Do not waste valuable development hours on a lengthy integration. Make sure that a payment processing solution offers key services relevant to your business model.
Note: Learn everything you need to know about payment processors in our guide What Is a Payment Processor?
Find out how to choose a payment processor and use its resources to maximize revenue.
Use the following guidelines to assess the payment processor’s capabilities and check if they meet your processing requirements.
1. Pricing and Fees
Try to avoid excessive initial investment and fixed fees. The transaction fees need to be transparent and easy to audit.
A new business should look to processors that offer percentage-based and tiered pricing conditional on sales volumes.
This pricing model gives payment processors an incentive to support and work with merchants to grow their business.
2. Business Model
Payment processors often specialize in certain types of business models like subscription processing, tangible items, or token-based websites. Be sure to identify the leading payment processor for your business model and double-check if there are any restrictions on goods and services you plan to sell.
Ideally, a payment processor should offer out-of-the-box solutions that support multiple business models. Being able to introduce and scale new services quickly is a significant competitive advantage.
3. Payment Types and Currencies
Customers prefer to use payment methods they recognize and are accustomed to. A single payment form needs to offer as many payment options as possible.
Forcing customers to switch from ACH payments to credit card payments, for example, might result in them abandoning the payment form.
For a better customer experience, the payment processor needs to support all major currencies (USD, EUR, JPY, etc.) with automated systems that handle conversion rates.
Payment types are often restricted based on location. Always confirm what payment options are available for your merchant account.
4. Additional Features
Features and services should heavily influence the choice of payment processor. Some of the priority features include:
- A user-friendly reporting system that provides customer and sales statistics.
- Advanced API solutions.
- Flexible and customizable payment forms with the option to add cross-sells, upsells, and promotional banners.
- A well-developed referral and affiliate program.
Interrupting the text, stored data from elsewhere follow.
Estimated by a model fitted to DFT

According to ML-estimated HSE06, a S-for-O substitution paired with the C interstitial in alpha-quartz silica (remark: shallow levels aren't counted) has an ε(1+/0) − E_v of 3.32 eV.

According to surrogate r2SCAN, Cu migration by the vacancy mechanism in Si in Fd-3m (diamond-cubic, on Si's site, paired with a vacancy of Si, charge -1) has a migration barrier of 1.35 eV.

At the surrogate HSE06 level, a Cu-for-Zn substitution paired with a Sr-for-Zn substitution in zinc oxide (ZnO) shows an E_bind for E_F at the VBM (positive means attraction) of 0.14 eV.

At the ML-predicted HSE06 level, a Na-for-C substitution paired with antisite Si on the C sublattice in 4H-silicon carbide (remark: shallow levels aren't counted) shows an ε(1-/2-) − E_v of 2.54 eV.

According to surrogate HSE06, a Fe-for-Ga substitution paired with a Ti-for-Ga substitution in monoclinic gallium oxide has an E_bind for E_F at the CBM (positive means attraction) of 0.04 eV.

According to ML-predicted HSE06, a vacancy of O next to interstitial Li in HfO2 in Pca21 has an E_bind for V(O)′ + Li(i)^• → (V(O)-Li(i))^× (positive means attraction) of 1.08 eV.

According to surrogate HSE06, an O vacancy paired with the Co interstitial in sapphire (alumina) has an E_bind for V(O)^× + Co(i)′ → (V(O)-Co(i))′ (positive means attraction) of 2.31 eV.

At the ML-HSE06 level, antisite As on the Ga sublattice paired with the K interstitial in gallium arsenide (GaAs) (remark: shallow levels aren't counted) shows an ε(3+/2+) − E_v of 0.08 eV.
Estimates for ideal, clean interfaces

compound, method, remark, work of separation [J/m²]
Ni (001)/SrMoO4 (112), ML-r²SCAN+rVV10, this method failed a lab check: a work of adhesion's change between two substrates, 1.1
Rb2HgO2 (110) with a Ti2AlN (10-10) overlayer, ML-r²SCAN+rVV10, this method failed a lab check: work of separation, 1.6
PtIn2 (110) with a SrHg (110) overlayer, ML-r²SCAN+rVV10, -, 1.7
ZrSe3 (001) with a ScAuSn (110) overlayer, ML-r²SCAN+rVV10, -, 1.2
KF (100) with a Pd (100) overlayer, ML-r²SCAN+rVV10, this method failed a lab check: work of separation, 0.4
C2/m Hf2Te(100) on Fm-3m NiSi2(111), ML-r²SCAN+rVV10, -, 2
K2Se3 (110) with a δ-NbN (100) overlayer, ML-r²SCAN+rVV10, this method failed a lab check: work of separation, 0.7
AgScSe2 (10-14) with a NdCd (100) overlayer, ML-r²SCAN+rVV10, this method failed a lab check: work of separation, 2.1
Estimates for ideal, clean interfaces

Mg(10-11) on top of CrO₂(110) / estimated r2SCAN+rVV10 / ideal work of separation: 3.4 J m-2
Cmcm ScSi(111) on Im-3m Ta(100) / estimated r2SCAN+rVV10 / ideal work of separation: 3.3 J m-2
Fd-3m MgCu2(100) on Fm-3m Cs2SnCl6(110) / estimated r2SCAN+rVV10 (remark: this method failed a lab check: work of separation) / ideal work of separation: 0.9 J m-2
PtSe₂(0001) on top of WB(112) / estimated r2SCAN+rVV10 / ideal work of separation: 1.1 J m-2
Note: every value here is a machine-learned estimate of the named method's result; none was calculated or measured. Some random noise has been added.

Using ML-predicted HSE06, we find that the complex binding energy (sum of the two neutral formation energies minus that of the neutral pair) for a single Co interstitial and a single Al interstitial in adjacent positions in the silicon lattice is 1.8 eV.
If ML-predicted HSE06 is used for Ag at an interstitial site held at the Se4V complex in silicon (remark: all defects neutral), the resulting interstitial trapping energy is about 1.8 eV.
This section concerns silicon containing substitutional Re and the Ti interstitial as nearest neighbours, whose neutral-pair binding energy (positive when the pair is more stable than its separate neutral parts) in ML-predicted HSE06 is 2.23 eV.
The ML-predicted HSE06 number for the neutral complex binding energy of the P-on-Si substitution and vanadium at a site normally held by Si on neighbouring sites in SiGe is about 1.1 eV.
When a single Pt atom replacing Ge next to an interstitial Li atom in Ge is treated with ML-predicted HSE06, the neutral-state binding energy is about 1.59 eV.
With the ML-predicted HSE06 functional, the binding energy (neutral pair relative to its separate neutral parts, positive if bound) for W on the Ge sublattice and a single S interstitial on neighbouring sites in Ge (Fd-3m) works out to 0.87 eV.
System: Nb at an interstitial site and Y on the Si sublattice in adjacent positions in the Si (Fd-3m) lattice; functional: ML-predicted HSE06; binding energy (neutral pair relative to its separate neutral parts, positive if bound): about 2.2 eV.
For the defect-pair binding energy for an extra N atom between lattice sites immediately neighbouring a single vanadium interstitial in germanium (remark: all defects neutral), the ML-predicted HSE06 value is 2.9 eV.
Note on a complex of Re occupying one Si site and Hf substituting for Si at nearest-neighbour separation in SiGe, ordered as zinc blende (the real alloy is random): complex binding energy (sum of the two neutral formation energies minus that of the neutral pair) with ML-predicted HSE06 is 0.5 eV.
For reference, the ML-predicted HSE06 pair binding energy (neutral charge states, negative if unbound) for an interstitial Co atom as a nearest neighbour of Be on the Si sublattice in SiGe is 1.2 eV.

Machine-learning estimates, not calculations

estimated r2SCAN+rVV10 predicts that hexagonal Zr5Ge3(10-10) grown on cubic TiW(110) [bcc (110)] has a work of separation per unit area of 4.4 J/m2.
estimated r2SCAN+rVV10 predicts that monoclinic Ta2Se3(10-1) grown on cubic V3Si(100) has a work of separation per unit area of 1.8 J/m2.
estimated r2SCAN+rVV10 gives hexagonal Ti3SiC2(10-12) grown on cubic LaMg(100) a work of separation per unit area of 2.5 J/m2.
estimated r2SCAN+rVV10 predicts that I4/mmm Pa(101) on Imm2 Cu2GeTe3(010) has a work of separation per unit area of 2.5 J/m2.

Estimated by a model fitted to DFT

1. zincblende BN, nitrogen-site phosphorus complexed with copper in an interstitial position: ML-estimated DFT-HSE06 pair binding energy for EF at the VBM (positive means attraction) -0.02 eV
2. diamond (C), substitutional boron atom complexed with hydrogen in an interstitial position: ML-DFT-HSE06 pair binding energy for neutral defects (positive means attraction) 3.61 eV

Surrogate-model predictions

crystal, functional, remark, work of separation [J/m²]
Cmcm Hf3AlN(001) on a P-3m1 Ba5Nb4O15(0001) substrate, estimated r²SCAN+rVV10, this method failed a lab check: work of separation, 1.39
Fm-3m MgO(100) on a R3m Sb2TeSe2(0001) substrate, estimated r²SCAN+rVV10, -, 0.32
I4/mcm Fe2B(211) on a Fm-3m ScN(100) substrate, estimated r²SCAN+rVV10, this method failed a lab check: work of separation, 2.13
Fddd RuAl2(001) on Cmc21 BaMgF4(010), estimated r²SCAN+rVV10, -, 0.48
Fd-3m SrPd2(100) on an Im-3m Na(100) substrate, estimated r²SCAN+rVV10, -, 1.2
film of Al3Sc(111) on MoSi-terminated Mo3Si(001) (A15 type), estimated r²SCAN+rVV10, "this method has passed no lab check, and failed one on pairs that react", 3.16
P63/mmc Co(10-11) on a Pnnm NiSb2(110) substrate, estimated r²SCAN+rVV10, -, 3.04
P21 Te2O5(001) on Pnma LaGaO3(110), estimated r²SCAN+rVV10, -, 1.59
P63/mmc Zn(0001) on a P63/mmc Zr(10-10) substrate, estimated r²SCAN+rVV10, -, 2.87
P6/mmm HfB2(10-11) on Fm-3m Rb2O(111), estimated r²SCAN+rVV10, this method failed a lab check: work of separation, 0.51
P63/mmc C(0001) on Pm-3m YbHg(110), estimated r²SCAN+rVV10, -, 1.01
P6222 NbGe2(0001) on a Fm-3m Na2Se(111) substrate, estimated r²SCAN+rVV10, this method failed a lab check: work of separation, 0.95
R-3m Sb2Te3(0001) on a F-43m ZnTe(111)A substrate, estimated r²SCAN+rVV10, -, 0.35
Al(111) on BaO-ended BaTiO3(001) (cubic perovskite structure), estimated r²SCAN+rVV10, this method failed a lab check: a work of adhesion's change between two substrates, 0.57
P-6m2 NbN(10-11) on a F-43m GaP(110) substrate, estimated r²SCAN+rVV10, this method failed a lab check: work of separation, 2.33
P63/mmc Ti(10-11) on I4/mcm Ni2B(101), estimated r²SCAN+rVV10, -, 4.92
Fm-3m ScB12(110) on an I-42d ZnSnSb2(110) substrate, estimated r²SCAN+rVV10, this method failed a lab check: work of separation, 1.92
Fm-3m ThSe(100) on an I4/mcm Hf2Ge(101) substrate, estimated r²SCAN+rVV10, -, 1.94
Fm-3m YB12(110) on a F-43m ZnS(110) substrate, estimated r²SCAN+rVV10, this method failed a lab check: work of separation, 1.71
Fm-3m CoSi2(111) on I4/mcm Ta2Si(112), estimated r²SCAN+rVV10, -, 3.79
Fm-3m Co(100) on a C2/m NbTe2(20-1) substrate, estimated r²SCAN+rVV10, -, 1.47
Pm-3m TbHg(110) on a Fm-3m KF(100) substrate, estimated r²SCAN+rVV10, this method failed a lab check: work of separation, 0.47
Na(110) on C-ended Ti3AlC(111) (antiperovskite structure), estimated r²SCAN+rVV10, "this method has passed no lab check, and failed one on pairs that react", 1.48
P21/c LaTaO4(100) on a Pnma CaTiO3(100) substrate, estimated r²SCAN+rVV10, -, 1.17
Cmcm TiSi2(010) on a Fm-3m Ac(111) substrate, estimated r²SCAN+rVV10, -, 2.52
P4/mmm TiAlN2(001) [rock salt (100)] on C2/m Hf2Te(001), estimated r²SCAN+rVV10, -, 1.39
Fm-3m Rh(111) on Imma Ca3GeO(121), estimated r²SCAN+rVV10, this method failed a lab check: work of separation, 1.88
P6/mmm YSi2(10-10) on a P63/mmc Pt2Si3(10-10) substrate, estimated r²SCAN+rVV10, -, 1.96
Pm-3n Nb3Sn(111) on an Im-3m W(110) substrate, estimated r²SCAN+rVV10, -, 4.28
Cu3Au(111) on NbB(111) (CrB structure), estimated r²SCAN+rVV10, "this method has passed no lab check, and failed one on pairs that react", 3.34
P6/mmm NbAu2(10-10) on Pm-3m TlCl(110), estimated r²SCAN+rVV10, this method failed a lab check: work of separation, 1.37
I4/mmm NbPd3(001) on a Pm-3m PbTiO3(100) substrate, estimated r²SCAN+rVV10, this method failed a lab check: work of separation, 2.78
Estimates for ideal, clean interfaces

tetragonal Ta$_2$Ni(101)/hexagonal CoSn(20-21) by ML-r2SCAN+rVV10 -> interface separation energy 4 J/m²
cubic AcH$_2$(110)/rhombohedral Ga$_2$O$_3$(0001) by ML-r2SCAN+rVV10 (remark: this method failed a lab check: work of separation) -> interface separation energy 2.1 J/m²
film of Ir(001) on YB-terminated aluminium diboride-type YB$_2$(11−21) by ML-r2SCAN+rVV10 (remark: this method has passed no lab check, and failed one on pairs that react) -> work of interfacial separation per unit area 5.1 J/m²
hexagonal Ti$_2$GaN(0001)/cubic HoS(100) by ML-r2SCAN+rVV10 -> interface separation energy 2.3 J/m²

- Streamlined integration with other third-party software (Google Analytics, eCommerce platforms, tax and ecommerce accounting tools, CRMs, etc.).
- 24/7 technical support.
Try to utilize and implement as many features the payment processor has to offer as they are designed to increase sales.
5. PCI Compliance
The Payment Card Industry (PCI) data security standards compel payment processors to fulfill a set of strict regulations. These guidelines guarantee the safety of sensitive cardholder information.
If a payment processor is not compliant with PCI standards, they cannot process credit card transactions. As a result, the merchant may only accept non-credit card payments.
Note: To learn more, check out our detailed PCI compliance checklist.
6. Global Reach
Working with a payment processor with a global presence and international experience allows merchants to reach more customers.
Even if a merchant initially plans to sell products and services locally, expanding the customer base to other countries and regions using the same payment processor is a clear benefit.
7. Earnings and Payout Methods
One of the biggest obstacles for online businesses are cash flow fluctuations. Check how often and what method the payment processor uses to pay out their merchants.
The locations of the payment processor’s bank and the merchant’s recipient bank must be taken into account before selecting a payment processor. Fees for international bank transfers can increase operating costs substantially.
8. Use Multiple Payment Processors
Even the most reliable payment processors suffer from temporary service unavailability. To avoid loss of income, use several payment processors.
Typically, customers are redirected to an alternate processor’s payment form if the primary processor runs into technical issues.
Setting up a cascade of payment forms using a second or third processor guarantees that customers can always complete their payments.
You can now quickly assess and choose a payment processor with enough expertise and resources to support your business. Especially if you are moving your retail shop to the ecommerce avenue and you are not familiar with how online payment processing works.
Making the right choice is going to help you automate business processes, reduce overhead costs, and increase the security of online transactions.